This is not from a blade guy, but...
Jacobs, of windmill fame, grandson (?) was interviewed years ago.
He was at the N or S pole, and one of the first mills was STILL spinning!
No maintainace or anything. Wow.
Anyway, he said it was decided way back that an odd number of blades was always best. I think he said why, but I do not recall.
This is what I have been doing. Beats working!
My high torque 5-blade gets noisy and stalls at low RPMs with no load.
Low RPM still being pretty fast.
A 20" box fan blade.
My 3-blade 27" ZubWoofer takes a little more to get it started but not much.
It has gotten loud, but not stalled.
No steady wind after it was finished.
It is 12" active blade, 5" hub, 25' root, 8' tip.
My 4-blade, same as above, starts just a tad easier, but takes a noticably longer gust to get to speed.
Seems to top out a little slower than the 3 blade.
Again, no steady wind after it was finished.
All that is no load.
The 3 and 4 blades go a LOT faster than the 5 blade, but they are not the same either.
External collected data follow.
Computed values

[DFT (LDA)] Ruddlesden-Popper Ca4Ti3O10, stress-free (remark: not checked against measurements; the Ruddlesden-Popper cell can't hold tilts that may lower it): energy relative to 3 perovskite CaTiO3 + 1 rock-salt CaO = 161.5 meV per formula unit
DFT results

| compound | space group | system | method | remark | formation energy [eV per atom] |
|---|---|---|---|---|---|
| HgCdSeTe | No. 156 | - | PET-OMat-S (machine-learned potential) | - | -0.4 |
| PbSi2S | No. 8 | - | rev-vdW-DF2 | - | 0.0 |
| NbTi2Ge6 | No. 21 | - | PBE | - | -0.4 |
| Ti2AgScO6 | No. 121 | - | PBE | doubtful: it includes the strain energy of another functional's geometry | -2.5 |
| TaSnS4 | - | sheet | PET-OMat-S (machine-learned potential) | - | -0.7 |
| Ni2Zr2GeSi | No. 31 | - | PBE | doubtful: it includes the strain energy of another functional's geometry | -0.8 |
| PtFe3SeTe3 | No. 156 | - | SevenNet-0 (machine-learned potential) | - | -0.1 |
| NbTaN2 | No. 44 | - | PET-OMat-S (machine-learned potential) | - | -1.1 |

Computed values

Mn2CoGaN (P4/mmm) by DFT (PBEsol) => DOS near EF (about ±0.4 eV) 0.878 states/eV per atom, near-EF spin polarization -1.20 %, maximum spin magnetic moment on a single atom 1.405 μB
PbTiCl6 (R3, #146), nanosheet, 1 monolayer by PBE+D3(BJ) (remark: doubtful) => effective mass of electrons 4.55 m₀
(001) Ta2VC3 surface (Immm, #71), t_film = 13.7 Å by PET-MAD-S 1.6 (machine-learned potential) => surface energy 3.61 J m-2
MgLu (P-6m2), (11-20) surface, 6.5 Å film by PET-MAD-S 1.6 (machine-learned potential) => surface energy 1.00 J m-2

rVV10 gives TiWS2Te2 in P-6m2 a Hill-averaged shear modulus G_H of 23.12 GPa, an isotropic Young's modulus in the Voigt–Reuss–Hill (VRH) scheme of 59.45 GPa, a C11 of 128.2 GPa, a C12 of 36.05 GPa, a C13 of 19.36 GPa and a C33 of 53.30 GPa. PBEsol gives HgCd5S4Te2 in P1 a Hill-averaged shear modulus G_H of 15.95 GPa, an isotropic Young's modulus in the Voigt–Reuss–Hill (VRH) scheme of 43.51 GPa, a Hill-averaged Poisson ratio of 0.363, a longitudinal sound speed in the polycrystalline material of 3.600 km/s and a v_t (polycrystal) of 1.667 km/s. PET-OMat-S (machine-learned potential) predicts that Fe2As2O7 in C2/m (remark: doubtful: it relaxed to a cell whose proportions differ from the given one's by over 8%) has a Hill-averaged shear modulus G_H of 29.22 GPa, an isotropic Young's modulus in the Voigt–Reuss–Hill (VRH) scheme of 80.23 GPa, a Hill-averaged Poisson ratio of 0.373, a longitudinal sound speed in the polycrystalline material of 5.724 km/s, a v_t (polycrystal) of 2.576 km/s and a Θ_D (elastic) of 369.7 K. PET-OMat-S (machine-learned potential) predicts that K2ThSb2 in P-3m1 has a Hill-averaged shear modulus G_H of 11.40 GPa, an isotropic Young's modulus in the Voigt–Reuss–Hill (VRH) scheme of 27.91 GPa, a C11 of 45.55 GPa, a C12 of 15.88 GPa, a C13 of 11.45 GPa and a C33 of 13.74 GPa.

The testing was in the same place in a few minutes, one at a time, in low but gusty winds.
All the same height, but the PVCs were hand held, the 20" was on a short 'tower' with a tail.
Tails work much better than a cigarrette and me guessing.
Much better! Learned that with the fan blade.
I'm leaning to the 4-blade for now.
Does OK and I have low average wind.
My cutin is kind of low,
and the alternator tops out fast, too.
A little more torque, less speed. (I can't use too much speed anyway)
Maybe I'll get a bit more amp hours?
Short gusts don't get anything but the 5-blade up to cutin anyway.
Even a strong short gust will not get the 3 and 4 blades up to cutin.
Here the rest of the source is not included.